A commerical dough mixer was determined to be a defective product by a hartford Connecticut Jury in April 2008. The Connecticut Jury also found that the manufacturer's failure to have placed on the machine in question a bowl guard which was only available as an optional piece of equipment warranted the assessing of punitive damages. A Punitive damages award is uncommon in the setting of a products liability lawsuit and is generally based upon the determination that the manufacturer or distributor's actions were taken with extreme indifference to the rights and safety of the products intended or forseeable users. In this case the manufacturer, Varimixer, had maintained a practice of selling large and powerful commercial dough mixers without having an interlocking bowl guard as a standard piece of safety equipment. It appeared to councel based upon information developed through discovery that the decision to only offer this safety device as a non standard piece of equipment available for an extra charge was commercially motivated and failed to take into account the potential for harm to the user should the mixer be used without the bowl guard. Based upon user experience throughout the industry, it was known that there would be a certain injury incident rate that would occur in the absence of the bowl guard's presence. The defendant's expert argued at trial that the injury incidence rate was small enough that making the bowl guard standard was not necessary in order for the product to be considered safe enough to use in accordance with the ordinary consumer's expectations of safety for the product. The Hartford Connecticut jury in this defective products personal injury case rejected that argument and found the manufacturer liable for both compensatory and punitive damages. The Compensatory damages award exceeded 1.3 million dollars. The case was settled for a confidential amount following the jury award last year.

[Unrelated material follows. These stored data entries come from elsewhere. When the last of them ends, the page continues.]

Formula & Space group & Case & Theory & Remark & Isotropic ³¹P hyperfine coupling a [MHz] & Axial ³¹P hyperfine coupling b (A∥ = a + 2b) [MHz] \\
\hline
zinc-blende gallium phosphide & F$\bar{4}$3m & gallium–phosphorus divacancy (VGa–VP), charge +1, spin 1/2, about Cs symmetry, nucleus: P with 3 Ga at 2.35 Å, with the most spin & hybrid DFT (HSE06) & the isotropic part lacks core polarization & 462 & 202 \\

Calculated properties

crystal & symmetry & case & theory & remark & top zone-centre optical mode [cm-1] & measured \\
\hline
BeAg2PbSe4 & No. 82 & on the lattice of BeAg2GeSe4 & DFT-PBEsol & without LO-TO splitting & 552 & - \\
lead metaniobate & No. 12 & - & DFT-PBEsol & without LO-TO splitting & 817 & - \\
Al4TeSeS2 & No. 160 & - & HSE06+D3(BJ) & without LO-TO splitting & 486 & - \\
ScRuRhGa & F-43m & - & DFT-HSE06 & without LO-TO splitting & 254 & - \\
Nb3WO8 & No. 221 & +2.4% uniaxial strain along [111], other dimensions held & DFT-PBEsol & without LO-TO splitting & 537 & - \\
Pb3Ta2O8 & No. 166 & - & DFT-r2SCAN & without LO-TO splitting & 889 & - \\
In2BP3 & No. 119 & +1.5% uniaxial strain along [001] & DFT-r2SCAN & without LO-TO splitting & 612 & - \\
LaCuZnAl2 & No. 119 & - & PET-MAD-S 1.6 (machine-learned potential) & without LO-TO splitting & 326 & - \\
magnesium sulfide & No. 136 & +1% biaxial strain in the (110) plane & DFT-PBEsol & without LO-TO splitting & 358 & unstrained MgS (Fm-3m): highest zone-centre phonon 240 cm⁻¹ (infrared spectroscopy) \\
Sc2AlN3 & I4/mmm & +0.75% uniaxial strain along [001] & DFT-r2SCAN & without LO-TO splitting & 728 & - \\
AgGeBi & No. 156 & on the lattice of AuGeBi & DFT-PBEsol & without LO-TO splitting & 148 & - \\
GeSi3 & No. 12 & - & DFT-PBEsol & without LO-TO splitting & 499 & Si0.75Ge0.25 (diamond-type random alloy, Fd-3m): highest zone-centre phonon 502 cm⁻¹ (film, 300 K, Raman scattering) \\
MgPdCuGe & F-43m & - & DFT-PBEsol & without LO-TO splitting & 274 & - \\
BaPt2In2 & No. 139 & at 3 GPa & DFT-HSE06 & without LO-TO splitting & 162 & - \\
TiNbRu2 & Cmcm & - & DFT-PBEsol & without LO-TO splitting & 261 & - \\
Hf2SnSiO8 & Cmm2 & - & PET-OMat-S (machine-learned potential) & without LO-TO splitting & 787 & - \\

Computed values

Y₂In₃Ga₃N₈ [P3m1, #156] by HSE06 -> crystallographic density Dx 6.021 g/cm3, mean NN distance 2.058 Å, a-axis lattice constant 3.461 Å, lattice constant c 22.43 Å, average distance from the Y site to its 4 nearest neighbors 2.198 Å
Zr₂TiIr₂In₃ [Amm2, #38] by v2-sregTM (remark: doubtful) -> density of electronic states g(E) within roughly 0.2 eV on either side of the Fermi level 0.337 states/eV per atom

According to r2SCAN+rVV10, C6H10Cl4N4Pt (space group P-1) (at 1.5 GPa) has a conduction-band effective mass of 2.64 m₀.
At the SCAN level, ordered AlP0.2Sb0.8 (space group I-4) (at 3 gigapascals) (remark: doubtful) shows a conduction-band effective mass of 0.32 m₀.
At the LDA level, La2YCu3O6 (space group C2/m) (+1.5% biaxial strain parallel to (001)) (remark: doubtful) shows a conduction-band effective mass of 0.65 m₀.
According to r2SCAN, Cd2BiSbO6 (space group R-3) has a conduction-band effective mass of 0.75 m₀.
At the r2SCAN level, LiSnCl3 (space group Pm) shows a conduction-band effective mass of 0.64 m₀.
At the r2SCAN level, α-Zn3P2 (space group P4_2/nmc) shows a conduction-band effective mass of 0.18 m₀.
According to LDA (VWN), CsAg2CdF5 (space group Immm) has a conduction-band effective mass of 0.40 m₀.
At the HSE06 level, La2PdZnO6 (space group R-3) shows a conduction-band effective mass of 1.08 m₀.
Computed values

compound; symmetry; case; theory; remark; result
α-Al2O3; R-3c; Ta on Al's site, charge +2, atom: Al with 6 O at 1.81 to 2.07 Å, 2.8 Å from the defect; r²SCAN ΔSCF; such values missed their lab check, which had only other elements; "Al 2p binding energy shift with respect to the pristine bulk 1.09 eV; initial-state contribution to the Al 2p core-level shift relative to the perfect crystal 1.12 eV; screening contribution to the Al 2p binding-energy shift with respect to the pristine crystal -0.03 eV"
2H-AlN; -; nearest-neighbor S_{N}–O_{N} pair, charge 0, atom: Al with 1 O at 1.88 Å, 2 N at 1.93 to 1.94 Å, 1 S at 2.37 Å and 1 Al at 2.54 Å, 1.9 Å from the defect; PBEsol ΔSCF on r²SCAN geometries; such values missed their lab check, which had only other elements; Al 2p binding energy shift with respect to the pristine bulk -0.58 eV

At the r2SCAN meta-GGA level, PaPt₂Al [P6₃/mmc] shows a states at the Fermi level per eV per atom of its element (Pa 6d) of 0.47, a states at the Fermi level per eV per atom of its element (Pa 5f) of 1.43, a states at the Fermi level per eV per atom of its element (Pt 5d) of 0.12 and a states at the Fermi level per eV per atom of its element (Al 3p) of 0.31.
At the r²SCAN+U+rVV10 level, Tl₃AgMn₂Cl₈ [P-3m1] shows a sizes of spin moments (with spin-orbit coupling, Mn) of 4.26 μB.
At the r2SCAN meta-GGA level, Sr₇Ge₃ [P6₃mc] shows an electrons outside the atoms per formula unit of 0.63.
At the r²SCAN+rVV10 level, GeNb₃Te₆ [Pnma] shows an elastic constant (C44) of 11.3 GPa, an elastic constant (C55) of 49.5 GPa and an elastic constant (C66) of 11.3 GPa.
At the r²SCAN+rVV10 shifted to the HSE06 gap level, KSrInCl6 [P-31c] shows a refractive index at long wavelengths of 1.66, an electronic permittivity of 2.74, a refractive index at 589 nm of 1.68, a birefringence at long wavelengths of 0.017, a birefringence at 589 nm of 0.018 and a Abbe number of 41.
At the r2SCAN meta-GGA level, Mn₄Co₃Ni [P4/mmm] shows a resistivity times mean free path along worst axis of 14.5 ×10⁻¹⁶ Ω m² and a spin polarisation of current of 85 %.
According to r²SCAN+rVV10, Cs₂ReI₄Cl₂ [C2/m] has a hole mass (normal to the ab plane) of 0.64 m_e, a hole mass (along b) of 0.67 m_e and a hole mass (along a) of 10 m_e.
According to r²SCAN+rVV10, BaTbAgTe₃ [Cmcm] has a mean Bader basin volume (Ag) of 22.1 Å³, a mean Bader basin volume (Ba) of 28.3 Å³, a mean Bader basin volume (Tb) of 18.2 Å³ and a mean Bader basin volume (Te) of 41.3 Å³.
At the r2SCAN meta-GGA level, MgZrCoRh [P4mm] shows a mean Bader charge (Mg) of 1.56 e, a mean Bader charge (Zr) of 1.48 e, a mean Bader charge (Co) of -1.36 e and a mean Bader charge (Rh) of -1.69 e.
At the r²SCAN+U level, Cr₃O₄ (chromium(II,III) oxide) [I4₁/amd] shows an elastic constant (C11) of 343 GPa, an elastic constant (C12) of 175 GPa, an elastic constant (C13) of 123 GPa, an elastic constant (C33) of 164 GPa, an elastic constant (C44) of 73.6 GPa and an elastic constant (C66) of 84.0 GPa.
According to r2SCAN meta-GGA, Sr₂Pd₃Al₄Ge [P-4m2] has an energy of formation of -0.7 eV/atom.
At the r²SCAN+rVV10 level, NiTiTe2 [Pmna] shows an electrons per atom (filled shells, Te 5p) of 4.4 and a band centre from the Fermi level (filled shells, Te 5p) of -3.38 eV.
At the r²SCAN+rVV10 level, Hg₃ZrSe₂Br₆ [P2₁/c] shows a volume of 30 Å³/atom. Experimentally, it has a volume of 29.88 Å³/atom (diffraction).
At the r2SCAN meta-GGA level, Au₂HfAl [P6₃/mmc] shows a colour CIELAB (L*) of 75, a colour CIELAB (a*) of -1, a colour CIELAB (b*) of 4 and a colour CIELAB (C*) of 4.
According to r²SCAN+rVV10, Rb3Ca2Br2Cl5 [I4/mmm] has an electron mass (in the ab plane) of 0.41 m_e and an electron mass (along c) of 0.45 m_e.
According to r2SCAN meta-GGA, Li₂ZrSe₃ [C2/m] has a gap slope with pressure of -61.6 meV/GPa, a calculated gap slope with log volume of 2.60 eV, a calculated least direct gap slope with log volume of 2.56 eV and a hydrostatic bulk modulus of 42.1 GPa.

## ScTi5N4 (scandium titanium nitride) [P-1, triclinic]
r²SCAN results
formation energy from the elements: -1.68 eV atom⁻¹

Our firm is interested in making sure that Varimixer as well as other commercial dough mixer companies such as Hobart for example have now begun a campaign to retrofit all dough mixers sold without the safety cage being included. While we were unable to require the retrofitting campaign to occur given the express finding of this jury it would be unreasonable for this company and the industry not to similarly conclude that adding on safety cages to these machines presents and unfair and avoidable risk of harm to those that use these machines in the workplace which covers tens of thousands of commercial kitchen workers nationwide. We are interested in following up on this issue and if necessary filing additional lawsuits on behalf of those injured by the commercial dough mixers through inadvertent contact with their hands due to the absence of the bowl cage guards.